Blast Off Weekend: Steven Seagal's On Deadly Ground

A busy weekend started on Wednesday night with a bro, bbq and Steven Seagal's sole directorial effort, On Deadly Ground on HBO. There's quite a few flicks from Seagal, Stallone and Eastwood on the premium outlet but only one each from Van Damme and Arnold's. It's been a while since I've seen the Alaska set, oil company man sells out then sides with the locals to fight the shady corporation eco-action-thriller and it actually holds up pretty well. Of course it's totally ridiculous with Seagal being some clean up specialist for an evil oil company, blowing up wells to shut them off when faulty equipment causes a blaze or keeping ticked off Inuit people away from billionaire scumbag Michael Caine (here with dark hair for maybe the first time I've ever seen). When roughnecks mess with the local tribal people, Seagal's Forrest Taft beats the shit out of all of them while asking "what does it take to change the essence of a man?"

The Alaskan locales are beautifully shot, there's plenty of bone breaking hand to hand combat, gunplay, giant explosions and terribly hilarious dialog like "my nuts!". At the end of the film, Seagal delivers a surprisingly effective speech on how the environment is suffering due to cars, oil drilling, pollution, etc. that seems especially true today let alone in 1994. The Aikido man was hot off the success of $150 million grossing Under Siege and Warner Brothers handed him the directorial reigns in exchange for a Siege follow up. An excellent supporting cast joins Caine (who reportedly replaced Jeremy Irons), a high strung and screaming John C. McGinley (The Rock, Scrubs), Joan Chen (The Hunted), R. Lee Emery (Full Metal Jacket), a chubby and funny Billy Bob Thornton along with Arnold buddy Sven-Ole Thorsen.

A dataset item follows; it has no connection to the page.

Computed values

orthorhombic GeSe was studied in r²SCAN+rVV10, where its magnetization M equals 0.00 μ_B/atom.
Within r²SCAN+rVV10, for its lowest face, orthorhombic AlSr₂Ge₃ (space group Pnma) is found to have a γs of 0.79 J m-2 and a work function Φ of 3.16 eV.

The budget pushed $50 million but On Deadly Ground would gross under $40 million, less than half of Under Siege. Seagal's box office mojo would quickly dwindle with Under Siege 2 rebounding a bit before getting killed off in 1996's Executive Decision. Three films later, Seagal went straight to video. Michael Caine would reflect kindly in his memoirs on Seagal and crew while hating the location.